For PDHG batch solves, you can additionally pass:

  • constraint = TotalVariationImageFiltering.NonnegativeConstraint(), or
  • constraint = TotalVariationImageFiltering.BoxConstraint(lower, upper).

Batch state reuse:

  • pass state = [ROFState(slice1), ROFState(slice2), ...] for ROF;
  • pass state = [PDHGState(slice1), PDHGState(slice2), ...] for PDHG.

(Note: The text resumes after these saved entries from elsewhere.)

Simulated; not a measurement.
{"formula": "Hg4TeSe2S", "space_group": "I-42m", "property": "surface energy and work function", "of": {"face": "(1 1 0)", "terminations": ["Hg2TeS, with Hg at 2.04 Å beneath it as cut", "Hg, with 2 Se at 0.15 Å beneath it as cut"]}, "method": {"name": "r²SCAN+rVV10 on a slab", "program": "dft", "known_error": "In our r²SCAN tests, work functions were 0.2 eV too low on average and up to 0.7 (37 faces of 16 crystals), and five elements' mean surface energies within 21% of measurement; compounds' are untested."}, "notes": ["The surface stress is rough: in our test on one face of a metal, it went from 0.8 to 1.9 N/m with the mesh and the thickness.", "The cut breaks 3.7 Hg–Se (2.67 Å), 1.9 Hg–S (2.56 Å) and 1.9 Hg–Te (2.80 Å) bonds per nm², for the two new faces together.", "The slab's two sides differ, so its energy and stress are their means, and any pair of numbers is in the order of the terminations.", "The slab is bare and stoichiometric. A learned potential (PET-OMat) chose its cut and starting positions, from which r²SCAN+rVV10 relaxed it, with its middle held. A reconstruction may have been missed, and no other thickness was tried.", "The values leave out spin–orbit coupling."], "caution": "Some of these results are doubtful; see the notes after them.", "values": {"mean_surface_energy_J_per_m2": 0.31, "work_function_eV": null, "mean_tensile_surface_stress_averaged_over_directions_N_per_m": 0.3, "outer_atoms_move_out_from_slab_middle_A": [{"Hg": -0.59, "Te": 0.31, "S": 0.11}, {"Hg": -0.62}]}, "structure": {"cell": {"a": 6.181, "c": 12.323}, "sites": [["Hg", "8i", 0.2331, 0.2331, 0.374], ["Te", "2a", 0, 0, 0], ["Se", "4d", 0, 0.5, 0.25], ["S", "2b", 0, 0, 0.5]], "relaxed_in": "r²SCAN+rVV10", "starting_structure": "a calculated one from the Alexandria database", "slab": {"atoms": 24, "thickness_A": 13.1, "surface_cell": {"a": 7.55, "b": 7.55, "gamma": 109.3}}}, "ground_state": {"method": "r²SCAN+rVV10", "program": "dft", "energy_above_hull_meV_per_atom": 30, "magnetic_order": "none"}, "notes_on_the_results": {"notes": ["The crystal has next to no gap, but the slab has one of 0.49 eV, and its Fermi level is taken at the middle of that. So its levels are unreliable, and aren't given as values.", "The atoms of so soft a crystal can stay where the learned potential left them, with forces under the limit, so the outer atoms' moves are unsure.", "Another cut of this face gives 0.41 J/m².", "The remaining notes are on the crystal's structure and ground state.", "The ground state's bands, in r²SCAN+rVV10, touch or overlap only slightly, and that functional can close a real gap."]}, "run_times": {"this_property": ["The learned potential PET-OMat, first guess at the structure, which DFT may not use (8 atoms): 8 s on 4 vCPUs (AMD EPYC).", "The learned potential PET-OMat, screening and relaxations of candidate slabs, 3 runs (at most 112 atoms): from 73 s (1 face) to 6.0 min (13 faces) on 16 vCPUs, summing to 9.8 min.", "r²SCAN+rVV10 relaxation in a fixed cell, 6 runs (cell with vacuum): from 64 s (24 atoms, 25 k-points, 7 steps) to 5.9 min (48 atoms, 18 k-points, 9 steps) on 16 vCPUs (AMD EPYC), summing to 20 min.", "r²SCAN+rVV10 single point, 10 runs: from 33 s (8 atoms, 891 k-points) to 3.7 min (48 atoms, 40 k-points, cell with vacuum) on 16 vCPUs (AMD EPYC), summing to 18 min.", "r²SCAN+rVV10 single point with band energies, 5 runs (cell with vacuum): from 91 s (24 atoms, 64 k-points, bands at 13 k-points) to 4.7 min (48 atoms, 36 k-points, bands at 14 k-points) on 16 vCPUs (AMD EPYC), summing to 15 min.", "Together these used 17 vCPU-hours.", "These runs were for 6 cuts of its faces together."]}}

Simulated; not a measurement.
{"formula": "TiTaMn2Rh2Al2", "space_group": "P-4m2", "property": "magnetic ground state among collinear orders", "method": {"name": "r²SCAN", "program": "dft", "known_error": "On metals of V to Ni other than oxides and halides in our tests, it told rightly whether a magnet has a net moment or is an antiferromagnet in 82 of 96, made strong magnets' net moments 14% too large on average, and gave moments to 13 of 22 that have no magnetic order. Its competing phases and elements may have used any of our builds. Put on one zero, their energies agreed within 0.13 meV per atom in nine of ten, but about one magnetic run in fifty ended in another state."}, "notes": ["The moments are spins alone, and a site's is that within a sphere whose radius is about 0.4 of its atom's shortest bond.", "A label such as Al1 counts that element's sites, in the structure's order.", "The values with spin–orbit coupling rest on a further run, with no atom moved and the spins started along c. All the others leave it out.", "In our tests r²SCAN made most magnetic metals' net moments too large, a few by over half. A weak moment can be several times too large, and even a large one may not be real."], "caution": "Some of these results are doubtful; see the notes after them.", "values": {"magnetic_order": "ferromagnetic", "kind_of_order_is_decided_in_this_method": true, "net_moment_μB_per_formula_unit": 1.0, "magnetisation_T": 0.11, "site_moments_μB": {"Ti": -0.06, "Ta": [-0.03, -0.11, -0.2], "Mn": [1.42, -0.13], "Al1": -0.02}, "spin_polarisation_at_fermi_level_percent": -97, "whole_band_gap_of_the_insulating_spin_eV": 0.34, "with_spin_orbit": {"sizes_of_spin_moments_μB": {"Ta": {"from": 0.03, "to": 0.2}, "Mn": {"from": 0.13, "to": 1.43}}, "net_spin_moment_μB_per_formula_unit": 1.0}, "without_it_on_the_same_k_points": {"sizes_of_spin_moments_μB": {"Ta": {"from": 0.03, "to": 0.2}, "Mn": {"from": 0.13, "to": 1.42}}, "net_spin_moment_μB_per_formula_unit": 1.0}, "list_of_orders": [{"order": "spins opposed in half of the Mn–Mn pairs at 4.26 Å and all at 6.03 Å", "energy_meV_per_magnetic_atom": -84}, {"order": "parallel spins with other moments on Mn", "energy_meV_per_magnetic_atom": -82}, {"order": "parallel spins", "energy_meV_per_magnetic_atom": 0}, {"order": "spins opposed in 1/4 of the Mn–Mn pairs at 4.24 Å, 3/8 at 4.26 Å and half at 6.03 Å", "energy_meV_per_magnetic_atom": 14.9}, {"order": "spins opposed in all of the Mn–Mn pairs at 4.24 Å, half at 4.26 Å and none at 6.03 Å", "energy_meV_per_magnetic_atom": 28}]}, "structure": {"cell": {"a": 4.277, "c": 5.985}, "sites": [["Ti", "1a", 0, 0, 0], ["Ta", "1c", 0.5, 0.5, 0.5], ["Mn", "2g", 0, 0.5, 0.2484], ["Rh", "2g", 0, 0.5, 0.7545], ["Al", "1b", 0.5, 0.5, 0], ["Al", "1d", 0, 0, 0.5]], "relaxed_in": "r²SCAN", "starting_structure": "a calculated one from the Open Quantum Materials Database"}, "ground_state": {"method": "r²SCAN", "program": "dft", "energy_above_hull_meV_per_atom": 83}, "notes_on_the_results": {"notes": ["By their coarse meshes of k-points, the list's energies can be several meV off.", "The polarisation is averaged over about 0.1 eV, and is negative since it favours the minority spin.", "This is the lowest state found from 17 collinear starts. The list's distances and energies, per magnetic atom, are from rougher runs with fewer k-points, on the structure relaxed from parallel spins. With the two compared states relaxed and with the full k-points, the best other state lies 20 meV per magnetic atom higher. The list leaves out further states, from +16.2 up. The atoms that count as magnetic here are half of the Mn.", "In its magnetic order, a distortion shifts atoms by up to 0.06 Å, which is averaged out in the structure that is given.", "It is a half-metal, with its gap in the majority spin."]}}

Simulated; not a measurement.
{"formula": "Tb2Au2In", "space_group": "P4/mbm", "property": "electric field gradients and quadrupole couplings", "method": {"name": "r²SCAN", "program": "our DFT code", "known_error": "In our tests on 74 crystals, 83 quadrupole couplings of various elements lay typically 10% from the measured ones, and within 25% four times in five, though small ones can be far off."}, "notes": ["The gradients are for atoms at rest. Vzz is the tensor's principal value of largest size. A coupling is the size of eQVzz/h, for the isotope's tabulated quadrupole moment Q (Stone, IAEA, INDC(NDS)-0833, 2021). The gradients are calculated with harder PAW data than usual, which can change the gradients at elements other than Au by about a tenth.", "Spin–orbit coupling is left out, which can move the gradients at and beside Au and In. In our tests it moved some heavy elements' by next to nothing, and Bi's in Bi₂Se₃ by over half.", "In our tests on five metals of lanthanides with 4f in the core, each relaxed in both codes, our DFT code's and VASP's gradients at atoms other than the lanthanide and Pt differed by up to a quarter, and small ones and their asymmetries by more.", "Any hyperfine field from the 4f moments of Tb is left out.", "The remaining notes are on the crystal's structure and ground state.", "Tb is calculated as trivalent, with its 4f electrons held in the core, so their moment and levels are left out. Its PAW file is pslibrary's, regenerated with an added f projector that was set by agreement with VASP.", "The ground state's values with spin–orbit coupling are our DFT code's without it, plus the changes that VASP finds in r²SCAN, since our DFT code can't add it with our PAW files that hold 4f electrons in the core."], "caution": "Some of these results are doubtful; see the notes after them.", "values": {"sites": {"Tb": {"Vzz_1e21_V_per_m2": null}, "In": {"Vzz_1e21_V_per_m2": 6.94, "asymmetry": 0.0, "isotope": "115In", "quadrupole_coupling_size_MHz": 130, "highest_NQR_line_MHz": 21.6}}}, "structure": {"cell": {"a": 7.932, "c": 3.724}, "sites": [["Tb", "4g", 0.17, 0.67, 0], ["Au", "4h", 0.3718, 0.8718, 0.5], ["In", "2b", 0, 0, 0.5]], "relaxed_in": "r²SCAN", "starting_structure": "a calculated one from the Materials Project"}, "ground_state": {"method": "r²SCAN", "program": "our DFT code", "energy_above_hull_meV_per_atom": 0, "magnetic_order_without_4f_moments": "none"}, "notes_on_the_results": {"notes": ["In 10²¹ V/m², Vzz comes out as +9.57 (asymmetry 0.68) at Tb. That isn't given as a value, since the 4f electrons are frozen as a round shell, which leaves out their own gradient.", "By Löwdin's projections, Au's d orbitals hold 9.56 electrons, and dxy + dx²−y² − (dxz + dyz)/2 − dz² is 0.00, with z along the axis of Vzz. These counts move charge from anions to cations, so they compare only between sites with like neighbours, and to about 0.03 electron. A positive imbalance makes Vzz more positive, but uneven p orbitals, which aren't counted, often outweigh it.", "At In, a coarser mesh of k-points may change the gradient by up to a quarter, or by 0.04 × 10²¹ V/m² where it is small."]}, "run_times": {"this_property": ["Our DFT code, r²SCAN single point with electric field gradients (10 atoms, 1,782 k-points, 800 eV cutoff): 45 s on 16 vCPUs (AMD EPYC).", "Our DFT code, r²SCAN single point with electric field gradients (10 atoms, 792 k-points, 800 eV cutoff): 72 s on 4 vCPUs (AMD EPYC).", "Our DFT code, r²SCAN single point (10 atoms, 400 k-points): 33 s on 4 vCPUs (AMD EPYC).", "Together these used 19 vCPU-minutes."]}}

State vector length must match batch size.

CUDA Extension

The extension module TotalVariationImageFilteringCUDAExt is loaded automatically when:

  • CUDA.jl is installed and loaded,
  • a functional CUDA runtime/device is available.

Example:

using CUDA
using TotalVariationImageFiltering

f_gpu = CUDA.rand(Float32, 256, 256)
problem_gpu = TotalVariationImageFiltering.TVProblem(f_gpu; lambda = 0.15f0)
u_gpu, stats_gpu = TotalVariationImageFiltering.solve(problem_gpu, TotalVariationImageFiltering.ROFConfig())

CUDA Coverage

Current behavior based on extension code/tests:

  • CUDA kernels are provided for gradient/divergence/projection primitives.
  • Single-image ROF and PDHG on CuArray are supported.
  • Batched CUDA solve is specialized for ROFConfig and PDHGConfig.
  • Batched CUDA path currently requires:
    • L2Fidelity (ROF), or L2Fidelity / PoissonFidelity (PDHG),
    • Neumann boundary.

ROF paths currently support only constraint = NoConstraint().

If CUDA is unavailable, CPU paths continue to work.

Numerical Equivalence Checks

Repository tests compare CPU and CUDA outputs with tolerances for:

  • single-image ROF solve;
  • batched ROF solve.